Screenshot of URLVoid

2.2.7 Other Features

Some other features which are worth mentioning include:

• The reputation of its service provider (see DNS Features in http://www.msr-waypoint.net/pubs/193308/paper.pdf)
• Whether the domain is affiliated to a blacklisted host/registrant
• The age of the domain
• The domain lookup duration and download speed of the page (see Network Features in http://www.msr-waypoint.net/pubs/193308/paper.pdf)
• The length of a URL, length of the domain name and the number of dots in the URL (Ma, et al., 2009)

3. Limitations

Despite our best efforts to detect threats, there will always be new techniques to evade such detection. For instance, search engine optimization and link pharming are some of the techniques that can be used to bolster a malicious page's ranking/popularity on search engines. The use of HTTPS protocol also prevents a non-intrusive analyst from analysing a URL or its content. WHOIS protection services can also mask a domain registrant's information from an analyst.
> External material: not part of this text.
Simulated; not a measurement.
{"material": "amorphous Si₉₁Ca₉ oxynitride with 29% N", "nominal_atomic_percent": {"Ca": 3.37, "N": 18.13, "O": 44.39, "Si": 34.11}, "how_its_cells_were_made": "The learned potential PET-MAD-S 1.6 cooled 6 melts of about 99 atoms (starting temperature 3700 to 4300 K) at 81 to 95 K/ps, with its pressure corrected to DFT's, to 45% of their starting temperature, and then to 300 K in a few ps. VASP, in r²SCAN+rVV10 without spin, then relaxed each glass's atoms and volume at 0 K. Springs kept the hot anions from pairing. So fast a quench leaves more disorder than a real glass has, and the composition may really crystallise or unmix.", "cell": "Number 6 of 6. One cell's values scatter about the glass's.", "atoms_in_the_cell": {"Ca": 3, "N": 18, "O": 44, "Si": 34}, "structure": {"method": "A learned potential's quench, last relaxed in r²SCAN+rVV10 by our DFT code.", "cubic_cell_side_angstrom": 10.684, "positions_angstrom": {"Ca": [[8.46, 0.86, 3.54], [4.85, 9.44, 0.96], [6.45, 6.43, 4.1]], "N": [[2.64, 2.26, 0.94], [10.41, 7.5, 5.55], [0.89, 10.65, 1.21], [6.46, 7.91, 1.84], [5.55, 2.7, 5.71], [7.51, 8.57, 5.79], [5.64, 7.65, 7.47], [5.28, 4.52, 3.69], [6.25, 0.51, 10.51], [7.63, 9.51, 8.57], [9.16, 4.89, 9.18], [9.92, 4.46, 6.34], [9.63, 4.38, 1.44], [3.87, 5.57, 8.1], [0.36, 5.72, 3.99], [9.23, 1.73, 5.59], [5.26, 2.83, 1.38], [8.85, 9.83, 1.79]], "O": [[1.07, 0.73, 6.13], [4.93, 6.52, 10.68], [10.47, 6.45, 0.25], [1.54, 8.19, 0.56], [3.57, 2.52, 3.63], [3.07, 10.43, 10.27], [9.71, 9.98, 4.89], [7.71, 3.45, 7.38], [9.52, 1.67, 1.5], [0.77, 3.86, 10.25], [7.52, 2.96, 2.6], [1.36, 1.43, 9.48], [7.65, 2.9, 0.07], [3.65, 1.17, 6.77], [6.23, 1.24, 7.86], [3.55, 8.04, 9.57], [6.47, 5.31, 8.72], [6.04, 5.27, 6.23], [2.97, 9.01, 2.54], [10.15, 2.64, 8.29], [4.95, 9.95, 8.6], [8.54, 7.82, 3.58], [9.54, 0.18, 10.02], [2.92, 10.01, 5.04], [9.88, 10.33, 7.46], [7.88, 4.02, 4.87], [1.51, 4.43, 2.03], [2.4, 7.49, 4.5], [6.94, 9.86, 3.54], [6.7, 5.25, 1.62], [3.32, 4.22, 5.71], [7.65, 6.77, 10.46], [4.94, 8.43, 4.42], [3.11, 4.94, 10.67], [2.47, 9.72, 7.69], [0.5, 8.46, 2.97], [8.31, 7.04, 7.86], [1.73, 6.53, 9.31], [4.29, 0.44, 2.18], [10.36, 8.5, 9.28], [2.0, 3.56, 7.92], [5.67, 10.65, 5.67], [1.5, 5.79, 6.61], [10.22, 3.31, 3.74]], "Si": [[7.17, 8.21, 7.47], [2.51, 0.06, 6.42], [0.69, 7.49, 10.06], [3.47, 9.48, 8.94], [6.79, 3.82, 6.08], [10.14, 0.43, 6.07], [7.87, 6.03, 9.06], [6.35, 6.63, 0.77], [9.83, 0.12, 0.93], [0.11, 5.79, 5.77], [10.1, 4.95, 10.59], [2.01, 0.84, 0.18], [6.29, 2.03, 0.31], [5.27, 1.27, 6.55], [7.76, 8.79, 2.44], [6.37, 10.66, 8.92], [3.34, 8.76, 4.13], [2.71, 4.82, 7.09], [3.45, 6.33, 9.68], [2.16, 3.88, 0.67], [6.23, 9.37, 4.93], [5.45, 6.03, 7.62], [1.46, 9.14, 1.84], [9.08, 8.45, 5.03], [8.62, 3.02, 1.39], [0.09, 4.53, 2.81], [6.11, 3.95, 2.39], [9.21, 3.87, 7.8], [9.37, 3.31, 5.14], [0.95, 2.83, 8.85], [4.37, 3.52, 4.67], [3.92, 1.95, 2.13], [0.8, 7.37, 4.13], [9.34, 9.75, 8.86]]}}, "density": {"method": "The volume that VASP's r²SCAN+rVV10 gave after the learned potential's quench.", "known_error": "It was 4% from the measured density (root mean square) in 45 oxide glasses and dense films.", "g_per_cm3": 2.77}, "thermal_conductivity": {"method": "Calculated by the harmonic theory of Allen and Feldman, in r²SCAN+rVV10 without spin, by our plane-wave PAW DFT code. That relaxed the cell's atoms again at its volume, to 0.003 eV/Å, and found its force constants by perturbation theory, at 500 eV and Γ. They were interpolated to 4×4×4 wavevectors, with the long-ranged forces of the Born charges. A mode's diffusivity sums its couplings to the others by the heat flux, and we gave that sum's delta function a Gaussian's standard deviation of 1.6 meV, which is four spacings of the lower half of the modes. The modes have Bose–Einstein statistics, and the structure is frozen at every temperature. Anharmonicity, the long free paths of sound waves, any electrons' heat and a film's interfaces are left out.", "known_error": "It usually reads low, and it failed its check on films. For about 55 bulk oxide glasses at room temperature, it gave a median 0.8 of the measured value, and 0.65 to 1.1 for eight in ten. About a quarter of those were measured as diffusivities, which we multiplied by our own heat capacities. For 19 oxide and nitride films the median was 0.8 too, but that range was 0.5 to 1.6, and it predicted the changes between one laboratory's films no better than assuming none. In–Zn and In–Ga–Zn oxides read 0.45 to 0.75, and no oxide of Hf or Zr could be checked. Other temperatures are nearly unchecked, and the cold values can be much lower still, as Si₃N₄'s was at 100 K.", "at_300_k_w_per_m_k": 1.13, "along_x_y_and_z_at_300_k_w_per_m_k": [1.16, 1.1, 1.12], "by_temperature_w_per_m_k": {"100 K": 0.476, "150 K": 0.719, "200 K": 0.897, "250 K": 1.03, "300 K": 1.13, "400 K": 1.26, "500 K": 1.34, "600 K": 1.39}}, "dielectric_response": {"method": "Perturbation theory in r²SCAN+rVV10 by our DFT code, on a shifted 2×2×2 mesh, with the ions' part from the harmonic modes at Γ. One soft mode can dominate that part in a cell.", "known_error": "These weren't themselves checked against measurements. In 356 oxide cells both constants were a median 2% above those of a method in VASP, whose static constant erred by about 25% against measured oxides. That one was 1.6 to 1.8 times too high for five of nine films with much La or Zr, and only 0.4 to 0.6 of the four highest measured constants, those of Nb₂O₅, SrTa₂O₆, LaLuO₃ and a bismuth borate.", "electronic_dielectric_constant": 2.88, "static_dielectric_constant": 6.23, "mean_born_charges_e": {"Ca": 2.35, "N": -2.14, "O": -1.82, "Si": 3.28}}, "run_times": ["r²SCAN+rVV10 relaxation, perturbation theory with a field and Allen–Feldman sums in our DFT code (99 atoms): 387 s on 16 vCPUs (Intel Xeon)."]}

Finally, URL shortening services are also blurring the line between URLs for benign sites and URLs for malicious sites.

4. Way forward

Cyber criminals will continue to find new ways to mask telltale signs of malicious websites. However, they will never be able to mask the malicious behaviour of the page because they are depending on those exact behaviours to gain entry, embed persistence and subsequently achieve exfiltration of data from the victim's computer. Therefore, while security services should still use traditional methods of detecting malicious URLs, they should also invest in their dynamic analysis capabilities so as to ensure that they are always a step ahead of attackers.